“I don’t take no for an answer. If someone tells me no, it only encourages me. It only encourages me to go back and make sure it is a yes. You all know I am not out there trying to win any popularity contest. If I am, I am failing.”
After a bruising week in the national media, Alan Kelly retreated to his Tipperary heartland for his official campaign launch on Saturday.
Over 500 people turned up to support Labour’s deputy leader, with queues forming an hour before the doors opened. Six protesters showed up but fled due to the bad weather.
The Scouts’ Hall in Nenagh was draped with posters of the man himself and the big screen flashed pictures of Kelly, his family and friends.
There was no sign of Joan “the Boss” Burton – an unfortunate oversight by her “obedient employee”.
The night’s proceedings began with a 10-minute video of Tipperary voters telling us why Alan Kelly had their support.
“I’m voting Alan Kelly number one because he is wonderful and great and brought the county loads of money and sure doesn’t he look like BOD?” was the gist.
Toughest campaign
Liam Gleeson, director of elections for Kelly, admits this will be the toughest campaign they have ever fought: "It's the dirtiest. They will attack Alan from all parties and no party. The media portray him as not being a decent person. But we know him for the upstanding individual he is."

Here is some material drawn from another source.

Computed values

formula, symmetry, functional, density of states within about 0.2 eV of the Fermi level [states/eV per atom]
TiPt3Au2, "Cmmm, no. 65", BEEF-vdW, 0.507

Gleeson says 2,000 posters were erected in Tipperary in eight hours after the election was called, but the weather and “more sinister elements” have seen some fall by the wayside.
Kelly is the only person who can represent Tipperary at the top table, he says. “Only one of the many candidates standing for Tipperary has the ability and the trust to serve as a senior Minister.
"While the other politicians are griping, Alan Kelly is getting the job done," he declared, forgetting that recent contretemps when his modest candidate robustly complained about a rival TD getting top billing over him on Newstalk's Breakfast Show.
Poor Michael Lowry’s ears must have been on fire.
After a series of speeches telling us how Kelly has all but secured world peace, the main man took to the stage.
‘Like Obama’
“Vote Alan Kelly” rings from the speakers. The infamous rap is his walk-on song. “He’s like Obama isn’t he?” one woman swoons. A 30-minute speech ensues, with so many Kellyisms we lose count.
“There are many naysayers out there who try to drag me and drag us down. I tell you one thing for nothing: they can say what they like, but one thing you never say about Alan Kelly is that he didn’t call it straight, do his best, speak up for his county and deliver time and time again.”
The crowd rejoice. Feet stomp. ‘Up ya boya!’ chants ring from the back of the room. It’s not long before the turf war makes an appearance.
“I pick sides. I never sit on the fence. I make decisions. I don’t believe in populist politics. I don’t believe in saying you can give everything to everyone.”
The Labour deputy leader is loyal first to wife Regina and children Ava and Senan. Then it's his friends, parish, county, country, and finally, party. "That is the way I am."
He leaves with a defiant parting shot. “I am only getting started. You haven’t seen anything yet.”
Now it’s the media’s turn to rejoice. And Labour quiver.